Also on July 1, the 3-D animation floor tile art at Lucap Wharf, the jump-off point to the HINP, made by five young visual artists from Alaminos City was inaugurated.

Five artists of the Tanghalang Sandaang Pulo Visual (TSPV) led by James Ison began working on April 29, when the country was placed under community quarantine.

TSPV is a sub-group of Tanghalang Sandaang Pulo Cultural Group Inc., of which Ison is project director.

The artworks feature three islands out of the 100 islands at the HINP – Quezon Island, the most developed island; Pilgrimage Island which features a 56-foot Christ the Savior image and life-sized Stations of the Cross sculptures and the newly-named Sandal Island.

Standing beside the 3-D images, an illusion shows cracks and sunken islands on the ground.

“It’s like you’re underground seeing the islands, it’s like the floor was broken,” Ison said.

Ison was joined by his two younger brothers, Ulysses Ison and Melquisedec Ison, and their groupmates Zaldy Alvis and Marx Paywan.
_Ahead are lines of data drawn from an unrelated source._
Pt2Bi3Te (P-3, trigonal), point defect P_{Te}, 1/6 substitution by HSE06 (remark: doubtful) → density of states within about 0.4 eV of the Fermi level 0.408 states/eV per atom
ScCoFeSi2 (I-4m2, tetragonal) by r2SCAN+rVV10 → density of states within about 0.4 eV of the Fermi level 0.532 states/eV per atom
Ti7C3N4 (R-3m), Zr substituting for Ti (site 2 of 4), 4.76% Zr by r2SCAN → density of states within about 0.4 eV of the Fermi level 0.321 states/eV per atom
Nb12InAl3 (Pmmm, orthorhombic), neutral point defect v_{Nb} (site 4 of 5), supercell of 32 atoms by r2SCAN → density of states within about 0.4 eV of the Fermi level 1.058 states/eV per atom
copper(I) telluride (Cu2Te) (C2/m, monoclinic), neutral point defect Te_{Cu} (11-fold site), supercell of 24 atoms by SG4 → density of states within about 0.4 eV of the Fermi level 0.289 states/eV per atom
BaScSi (P4/nmm, tetragonal), point defect Al_{Si}, 1/8 substitution by PBEsol → density of states within about 0.4 eV of the Fermi level 0.799 states/eV per atom
YSi2 (P6/mmm), As substituting for Si, 4.17% As by LAK → density of states within about 0.4 eV of the Fermi level 0.482 states/eV per atom
TiV3 (Fm-3m, cubic), neutral point defect Va_{Ti}, supercell of 32 atoms by r2SCAN → density of states within about 0.4 eV of the Fermi level 1.578 states/eV per atom
NiCuAl2 (Cm, monoclinic) by HSE06 → density of states within about 0.4 eV of the Fermi level 0.349 states/eV per atom
RuCoAl (F-43m, cubic), neutral point defect v_{Al}, supercell of 24 atoms by HSE06 → density of states within about 0.4 eV of the Fermi level 0.415 states/eV per atom, spin polarisation near the Fermi level -44.28 %, net spin moment of the cell 26.9 μB, largest spin moment on one atom 2.348 μB
BaMg2Au4Zn (R-3m, rhombohedral) by PBEsol → density of states within about 0.4 eV of the Fermi level 0.383 states/eV per atom
hexagonal WC (P-6m2), La substituting for W, 1 in 18 by PBEsol (remark: doubtful: the average over energy may be far from the value at the Fermi level itself, and can even change the other way) → density of states within about 0.4 eV of the Fermi level 0.285 states/eV per atom
Rb2WClI4Br (I4mm, tetragonal) by r2SCAN → density of states within about 0.4 eV of the Fermi level 0.768 states/eV per atom
La2AgCu (Pmn2_1, orthorhombic), point defect Au_{Ag}, 1/8 substitution by r2SCAN+D3(BJ)-ATM+SOC → density of states within about 0.4 eV of the Fermi level 0.859 states/eV per atom
TiTaAl2 (P4/mmm), Zn substituting for Al, 1 in 16 by BEEF-vdW → density of states within about 0.4 eV of the Fermi level 0.641 states/eV per atom
La4GePTe2 (P2/m, monoclinic), neutral point defect Te_{P}, supercell of 32 atoms by LDA → density of states within about 0.4 eV of the Fermi level 0.337 states/eV per atom
A15 Cr3Ge by TM → density of states within about 0.4 eV of the Fermi level 0.745 states/eV per atom
LaAg2Sn2 (I4/mmm, tetragonal), neutral point defect Sn_{Ag}, supercell of 25 atoms by r2SCAN → density of states within about 0.4 eV of the Fermi level 0.358 states/eV per atom
MgLa2CoC (P4/mmm, tetragonal), point defect B_{C}, 1/6 substitution by r2SCAN+rVV10 → density of states within about 0.4 eV of the Fermi level 0.626 states/eV per atom
WMoPtAl9 (P312, trigonal), neutral point defect v_{Al} (site 3 of 4), supercell of 36 atoms by optPBE-vdW → density of states within about 0.4 eV of the Fermi level 0.484 states/eV per atom
RuPtNi2Si8 (P-1, triclinic) by r2SCAN → density of states within about 0.4 eV of the Fermi level 0.224 states/eV per atom
Ba2Ir3O9 (I23, cubic), point defect B_{O} (site 2 of 2), 1/18 substitution by r2SCAN+SOC → density of states within about 0.4 eV of the Fermi level 0.463 states/eV per atom
gupeiite (triiron silicide) by vdW-DF2 → density of states within about 0.4 eV of the Fermi level 0.968 states/eV per atom, spin polarisation near the Fermi level 34.66 %, largest spin moment on one atom 2.341 μB [measured: ordered moment = 2.23 μB (DO3, for Fe, D site, 8 nearest Fe neighbours, neutron diffraction)]
YRhPt (Imma, orthorhombic), neutral point defect v_{Rh}, supercell of 36 atoms by r2SCAN → density of states within about 0.4 eV of the Fermi level 0.700 states/eV per atom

It is a community project done in collaboration with Mayor Arth Bryan Celeste, who met with them for possible projects that would entice more visitors  once the community quarantine is lifted.

The paint used was sponsored by Nippon Paint Coatings Philippines, courtesy of De Vera Paint Center.

“It gives us a great feeling that as local artists, we are able to give even a little happiness to the people that despite this crisis we are facing, there’s still so much joy and color in this life,” Ison said.